Quote from: warpdesign;800215
Why do you think you're getting 33% frame drops depending on games if apps are recompiled ?
Because lack of propper optimazation when compiling for another architecture.
You do not need to search far to find out that many console ports released on PC are badly optimized and eats resourcesn (same case with this).

Quote from: warpdesign;800215
Of course it does... The PPC found inside the 360 is more than 12 years old (if you consider R&D).
Good then we can emulate multicore 3GHz PPC CPU's on sub 100USD x86 CPU's and outperform most NG Amiga PPC's then, no need for PPC chips anymore... (sarcastic)

Quote from: warpdesign;800215
Any modern ARM CPU like Apple 9x is already a lot faster than Xenon's CPU, even though it needs a lot more power and runs without a fan... No wonder modern x86 CPU may emulate it with proper JIT.
On what kind of workload?

Quote from: warpdesign;800215
The CPU is the only thing that can be emulated: everything else can be wrapped to host chips.
I have not looked in the rest of the 360 hardware to know what needs to be emulated and what can be wrapped/virtulized, but the Jaguar is not powerfull enough to emulate the 360's CPU. Just doing some numbercrunching on both CPU's and you will see that it is not possible and it's not like the binary translation is 1:1 ratio.

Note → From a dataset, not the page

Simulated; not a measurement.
{"series": "Short-range repulsion between Cd and another atom", "what_changes": "the other atom's element", "about": "These values are gathered from the members' own records, and the series may have further members that aren't given here. A pair of members is compared in the methods that have both. The methods disagree on it if two put it in opposite orders, each by more than any stated margin, and it's otherwise too close to tell if one is within that margin. Signs are counted likewise. A percentage is null where the mean size is within the margin. Agreement between methods doesn't show that they're right.", "quantities": [{"quantity": "the closest approach at 10 eV, in Å", "methods_and_checks": [{"for": ["H", "He", "Li", "Be", "B", "C", "N", "O", "F", "Ne", "Na", "Mg", "Al", "Si", "P", "S", "Cl", "Ar", "K", "Ca", "Ti", "V", "Mn", "Fe", "Co", "Ni", "Cu", "Zn", "Ga", "Ge", "As", "Se", "Br", "Kr", "Rb", "Sr", "Y", "Zr", "Nb", "Mo", "Ru", "Rh", "Pd", "Ag", "Cd", "In", "Sn", "Sb", "Te", "I", "Xe", "Cs", "Ba", "La", "Lu", "Hf", "Ta", "W", "Re", "Os", "Ir", "Pt", "Au", "Hg", "Tl", "Bi"], "about": "All-electron calculations in PySCF, spin-unrestricted, with scalar relativity (spin-free X2C), Gaussian nuclei, density fitting and no spin–orbit coupling. The basis is Dyall's uncontracted all-electron triple-zeta one, to which we added even-tempered diffuse functions, and d and f functions in its gaps. It has no counterpoise correction. Of the functionals, r²SCAN is the main one, and only ωB97M-V has a term for dispersion. At each distance r²SCAN searched the spins and the numbers of filled σ, π, δ and φ orbitals, in the like double-zeta basis, with real orbitals and the symmetry C2v. It moved one electron at a time, tried the neighbouring distances' configurations and orbitals, and tried opposite spins on the two atoms. The other methods ranked up to twelve of its configurations within 2 eV of its lowest, in that basis. Its own lowest few and each of theirs were then run in the triple-zeta basis, where each method gives its lowest. They all start from r²SCAN's orbitals, so they can miss a state that it puts higher or lacks, as where Hartree–Fock would part the two spins further, or slide into another of the same symmetry. For each free atom, up to eight within 2 eV were run in every method. A d-block atom was also run from every high-spin filling of its s and d orbitals, and of their hybrids. Under about 100 eV, Hartree–Fock then made a like search of its own for the pair, and gives the lower of its two results. MP2 and CCSD(T) weren't run on that search's states. The turning point of a head-on collision with that energy in the centre-of-mass frame, by interpolating each method's energies. MP2 and CCSD(T) freeze the inner shells of heavy pairs. Hartree–Fock has no correlation, so it's also tallied apart. Pairs of noble gases missed our check against 26 curves of 14 pairs, which were fitted to the scattering of fast beams between 1954 and 1974, and mostly come from one review (Leonas, Sov. Phys. Usp. 15, 266 (1973)). At the middles of those curves, from 0.4 to 78 eV, r²SCAN's closest approach is off by a mean 5.4% (the mark was 5%, the signed mean is +3.7% and the worst 13%), CCSD(T)'s by 5.4% and the ZBL formula's by 9.7%. In its changes between pairs, of a mean 0.61 Å, r²SCAN is off by 21% (the mark was a third), with the right sign in 219 of the 222 over 0.1 Å. Other pairs are unchecked."}, {"for": ["Tc"], "about": "All-electron calculations in PySCF, spin-unrestricted, with scalar relativity (spin-free X2C), Gaussian nuclei, density fitting and no spin–orbit coupling. The basis is Dyall's uncontracted all-electron triple-zeta one, to which we added even-tempered diffuse functions, and d and f functions in its gaps. It has no counterpoise correction. Of the functionals, r²SCAN is the main one, and only ωB97M-V has a term for dispersion. At each distance r²SCAN searched the spins and the numbers of filled σ, π, δ and φ orbitals, in the like double-zeta basis, with real orbitals and the symmetry C2v. It moved one electron at a time, tried the neighbouring distances' configurations and orbitals, and tried opposite spins on the two atoms. The other methods ranked up to twelve of its configurations within 2 eV of its lowest, in that basis. Its own lowest few and each of theirs were then run in the triple-zeta basis, where each method gives its lowest. They all start from r²SCAN's orbitals, so they can miss a state that it puts higher or lacks, as where Hartree–Fock would part the two spins further, or slide into another of the same symmetry. For each free atom, up to eight within 2 eV were run in every method. A d-block atom was also run from every high-spin filling of its s and d orbitals, and of their hybrids. Under about 100 eV, Hartree–Fock then made a like search of its own for the pair, and gives the lower of its two results. MP2 and CCSD(T) weren't run on that search's states. Since r²SCAN doesn't keep Tc's d⁵s², every method, with MP2 and CCSD(T), was also run under about 15 eV from the free atoms' Hartree–Fock orbitals, with Tc in that state and any spins opposed, and gives its lowest result. The turning point of a head-on collision with that energy in the centre-of-mass frame, by interpolating each method's energies. MP2 and CCSD(T) freeze the inner shells of heavy pairs. Hartree–Fock has no correlation, so it's also tallied apart. Pairs of noble gases missed our check against 26 curves of 14 pairs, which were fitted to the scattering of fast beams between 1954 and 1974, and mostly come from one review (Leonas, Sov. Phys. Usp. 15, 266 (1973)). At the middles of those curves, from 0.4 to 78 eV, r²SCAN's closest approach is off by a mean 5.4% (the mark was 5%, the signed mean is +3.7% and the worst 13%), CCSD(T)'s by 5.4% and the ZBL formula's by 9.7%. In its changes between pairs, of a mean 0.61 Å, r²SCAN is off by 21% (the mark was a third), with the right sign in 219 of the 222 over 0.1 Å. Other pairs are unchecked."}], "members": [{"member": "H", "r²SCAN": 0.954, "LDA": 0.949, "PBE0": 0.959, "ωB97M-V": 0.957, "Hartree–Fock": 0.972, "MP2": 0.958, "CCSD(T)": 0.958}, {"member": "He", "r²SCAN": 1.198, "LDA": 1.181, "PBE0": 1.199, "ωB97M-V": 1.2, "Hartree–Fock": 1.212, "MP2": 1.199, "CCSD(T)": 1.2}, {"member": "Li", "r²SCAN": 1.31, "LDA": 1.294, "PBE0": 1.316, "ωB97M-V": 1.314, "Hartree–Fock": 1.339, "MP2": 1.319, "CCSD(T)": 1.317}, {"member": "Be", "r²SCAN": 1.359, "LDA": 1.348, "PBE0": 1.37, "ωB97M-V": 1.382, "Hartree–Fock": 1.393, "MP2": 1.37, "CCSD(T)": 1.384}, {"member": "B", "r²SCAN": 1.334, "LDA": 1.319, "PBE0": 1.344, "ωB97M-V": 1.353, "Hartree–Fock": 1.374, "MP2": 1.341, "CCSD(T)": 1.355}, {"member": "C", "r²SCAN": 1.325, "LDA": 1.3, "PBE0": 1.331, "ωB97M-V": 1.337, "Hartree–Fock": 1.385, "MP2": 1.33, "CCSD(T)": 1.338}, {"member": "N", "r²SCAN": 1.353, "LDA": 1.322, "PBE0": 1.357, "ωB97M-V": 1.362, "Hartree–Fock": 1.434, "MP2":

Quote from: warpdesign;800215
And you surestimate the power needed in most games.
Oh, and not to mention that most GPU packed with current ARM SoC are designed to perform correctly with current ARM, or do you mean most ARM GPUs need a faster CPU than they currently got ?
You said that any CPU is fast enough today for gaming not just ARM. So you are saying the ARM CPU's is fast enough and only the GPU needs to be more powerful? But then the CPU will be a bottleneck. The ARM CPU's are far from the desktop CPU's performance.